Use the bug thread about SoFIFA player ratings to answer these short questions.
(a) Who originally created the issue on GitHub?
(b) Which player does the code example correspond to?
(c) What value is returned for "Headingaccuracy", and is it marked correct or incorrect?
START Extracted text
[GH-ISSUE #796] Player ratings wrong scraped in SoFIFA #171

Closed
opened 2026-03-02 15:56:22 +03:00 by kerem · 4 comments
Owner

Originally created by @miguelperosanz on GitHub (Jan 23, 2025).
Original GitHub issue: https://github.com/probberechts/soccerdata/issues/796

Describe the bug
Player ratings wrong in SoFIFA. Only "overallrating", "potential" and "crossing" are correct. It repeats the "crossing" rating for the rest of the variables.

Affected scrapers
This affects the following scrapers:

  • ClubElo
  • ESPN
  • FBref
  • FiveThirtyEight
  • FotMob
  • Match History
  • SoFIFA
  • Understat
  • WhoScored

Code example

import soccerdata as sd
sofifa = sd.SoFIFA(leagues="ENG-Premier League", versions="latest", no_cache=True)
player_ratings = sofifa.read_player_ratings(team=10, player=239085)
player_ratings

Error message

No specific error message

Additional context

Webscraped data incorrect. The code example corresponds to Erling Haaland and it returns the following results:

  • Overallrating = 91 (CORRECT)
  • Potential = 91 (CORRECT)
  • Crossing = 58 (CORRECT)
  • Headingaccuracy = 58 (INCORRECT)
  • ... Rest of variables = they're all 58 (incorrect)

This pattern of repeating the "Crossing" rating is happening for every player.

Contributor Action Plan

  • I can fix this issue and will submit a pull request.
  • I’m unsure how to fix this, but I'm willing to work on it with guidance.
END Extracted text
START Records provided
| (0.4, 0.167, 0.5) | −0.935 | −0.487 | 0.125 |
| (−0.4, 0, 0.167) | −0.941 | −0.509 | 0.126 |
| (−0.4, 0, 0.333) | −0.942 | −0.511 | 0.127 |
| (0.4, 0, 0.5) | −0.943 | −0.512 | 0.127 |
| (0.5, 0, 0) | −1.024 | −0.571 | 0.141 |
| (0.5, 0, 0.167) | −1.025 | −0.572 | 0.142 |
| (0.5, 0, 0.333) | −1.026 | −0.574 | 0.143 |
| (0.5, 0, 0.5) | −1.026 | −0.575 | 0.143 |
| (0.4, 0.333, 0) | −0.893 | −0.476 | 0.151 |
| (0.4, 0.333, 0.167) | −0.894 | −0.477 | 0.151 |
| (0.4, −0.167, 0.167) | −0.910 | −0.523 | 0.151 |
| (−0.4, 0.167, 0) | −0.910 | −0.521 | 0.152 |
| (−0.4, −0.333, 0.167) | −0.893 | −0.477 | 0.152 |
| (0.4, 0.333, 0.333) | −0.895 | −0.479 | 0.152 |
| (−0.4, 0.167, 0.167) | −0.911 | −0.522 | 0.153 |
| (−0.4, −0.333, 0.333) | −0.895 | −0.479 | 0.153 |
| (0.4, −0.167, 0.333) | −0.911 | −0.525 | 0.153 |
| (0.4, 0.333, 0.5) | −0.895 | −0.479 | 0.153 |
| (−0.4, 0.167, 0.333) | −0.912 | −0.524 | 0.154 |
| (−0.4, 0.167, 0.5) | −0.912 | −0.526 | 0.154 |
| (0.5, 0.167, 0) | −1.004 | −0.559 | 0.157 |
| (0.5, 0.167, 0.167) | −1.005 | −0.560 | 0.157 |
| (0.5, −0.167, 0.167) | −1.005 | −0.560 | 0.157 |
| (0.5, 0.167, 0.333) | −1.006 | −0.562 | 0.158 |
| (0.5, −0.167, 0.333) | −1.005 | −0.561 | 0.158 |
| (0.5, 0.167, 0.5) | −1.006 | −0.562 | 0.159 |
| (−0.4, 0.333, 0) | −0.874 | −0.515 | 0.184 |
| (0.4, 0.5, 0) | −0.864 | −0.495 | 0.184 |
| (0.4, 0.5, 0.167) | −0.864 | −0.496 | 0.184 |
| (0.4, −0.333, 0.167) | −0.875 | −0.516 | 0.184 |
| (−0.4, 0.333, 0.167) | −0.875 | −0.517 | 0.185 |
| (0.4, 0.5, 0.333) | −0.865 | −0.497 | 0.185 |
| (0.4, −0.333, 0.333) | −0.875 | −0.518 | 0.185 |
| (−0.4, 0.5, 0.167) | −0.864 | −0.496 | 0.186 |
| (−0.4, 0.333, 0.5) | −0.876 | −0.519 | 0.186 |
| (−0.4, 0.333, 0.333) | −0.876 | −0.519 | 0.187 |
| (−0.4, 0.5, 0.333) | −0.865 | −0.497 | 0.187 |
| (0.4, 0.5, 0.5) | −0.866 | −0.498 | 0.187 |
| (0.5, 0.333, 0) | −0.968 | −0.539 | 0.192 |
| (0.5, 0.333, 0.167) | −0.968 | −0.540 | 0.193 |

For the density VASP printed:

```
       N       E                     dE             d eps       ncg     rms          rms(c)
DAV:   1    -0.138517823786E+04   -0.13852E+04   -0.13290E+01 21405   0.197E+01    0.343E+01
DAV:   2    -0.138490300368E+04    0.27523E+00   -0.19438E+00 21210   0.936E+00    0.980E+00
DAV:   3    -0.138490821421E+04   -0.52105E-02   -0.46851E-01 24225   0.274E+00    0.966E+00
DAV:   4    -0.138491211671E+04   -0.39025E-02   -0.63522E-02 23955   0.121E+00    0.682E+00
DAV:   5    -0.138490741743E+04    0.46993E-02   -0.41970E-02 25230   0.116E+00    0.732E+00
DAV:   6    -0.138490376306E+04    0.36544E-02   -0.18229E-02 24450   0.718E-01    0.383E+00
DAV:   7    -0.138490367054E+04    0.92524E-04   -0.77946E-03 23100   0.367E-01    0.654E-01
DAV:   8    -0.138490380725E+04   -0.13671E-03   -0.17404E-03 16230   0.111E-01    0.161E+00
DAV:   9    -0.138490357139E+04    0.23586E-03   -0.50573E-04 11085   0.172E-01    0.257E-01
DAV:  10    -0.138490361584E+04   -0.44450E-04   -0.51496E-04 12495   0.808E-02    0.626E-01
DAV:  11    -0.138490354664E+04    0.69201E-04   -0.14510E-04 10020   0.982E-02    0.797E-01
DAV:  12    -0.138490349745E+04    0.49191E-04   -0.19742E-04 10275   0.778E-02    0.216E-01
DAV:  13    -0.138490350147E+04   -0.40223E-05   -0.11286E-04  8430   0.611E-02
   1 F= -.13849035E+04 E0= -.13848930E+04  d E =-.209853E-01
```

### The Fermi surface

Counting the electrons on the fine mesh at 300 K puts the Fermi level +26 meV from VASP's. The sheets are:

| Band | Share of the zone filled | States per eV and cell | Speed (10⁶ m/s) | Width (eV) |
| --- | --- | --- | --- | --- |
| 348 | 0.500 | 3.18 | 0.22 | 0.51 |

The Fermi surface of K6Rb6Tl6Hg7Au7F32 (S103), cut by three planes through Γ, which the cross marks. The grey outline is one cell of the reciprocal lattice, whose a*, b* and c* lie along the Cartesian directions (0.97, 0.04, 0.23), (0.00, 0.95, 0.31) and (0.00, 0.00, 1.00). No sheet crosses a plane that is empty.

### Conduction

With one time τ between collisions, σ/τ = e² ∑ vv (−∂f/∂E) over a unit volume. At 300 K, in 10¹⁹ S/(m s), it is:

```
    2.008     0.006     0.000
    0.006     0.029     0.000
    0.000     0.000     0.001
```

Each principal value gives a plasma energy ħ√(σ/τε₀). With one free path λ instead, σ/λ is the same sum with each term over its speed. In 10¹⁴ S/m² it is:

```
    0.866     0.001     0.000
    0.001     0.018     0.000
    0.000     0.000     0.000
```

1 band crosses the Fermi level, with 0.050 states per eV and atom and a root mean square speed of 0.22×10⁶ m/s. The unscreened plasma energies along the principal axes are 0.018, 0.12 and 0.99 eV. The product of the resistivity and the free path is 340×10⁻¹⁶ Ω m², the inverse of the mean σ/λ, which is for grains side by side.

| T (K) | Fermi level (meV) | States per eV and atom | σ/τ (S/(m s)) | σ/τ on the coarser mesh | S (μV/K) | S on the coarser mesh |
| --- | --- | --- | --- | --- | --- | --- |
| 300 | +26 | 0.0497 | 6.79×10¹⁸ | 6.53×10¹⁸ | +26.3 | +23.8 |
| 600 | +13 | 0.0524 | 6.55×10¹⁸ | 6.28×10¹⁸ | +38.5 | +37.0 |
| 900 | +6 | 0.0529 | 5.97×10¹⁸ | 5.71×10¹⁸ | +41.3 | +40.2 |

### Limits

The cell has an odd number of electrons, so without spin polarisation it must come out as a metal. A doubled cell or magnetic order may open a gap, and this calculation tried neither. The crystal conducts over twenty times better along (1.00, 0.00, 0.00) than across it. A metal so nearly one-dimensional is prone to a distortion or a spin wave that a larger cell would allow. Across that axis band transport hardly applies. Spin–orbit coupling, which is strong on Au, Hg and Tl, may split bands and reshape the sheets. A mesh twice as coarse, on the same density, changes the mean σ/τ by 4%, and a Fourier series smooths the places where bands cross. Spin–orbit coupling is left out. The time between collisions wasn't calculated, since that needs the coupling to phonons, so no resistivity is predicted. One time for all carriers often gives a metal's Seebeck coefficient the wrong sign.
END Records provided
§ **Answer to this problem**
(a) @miguelperosanz
(b) Erling Haaland
(c) 58, marked incorrect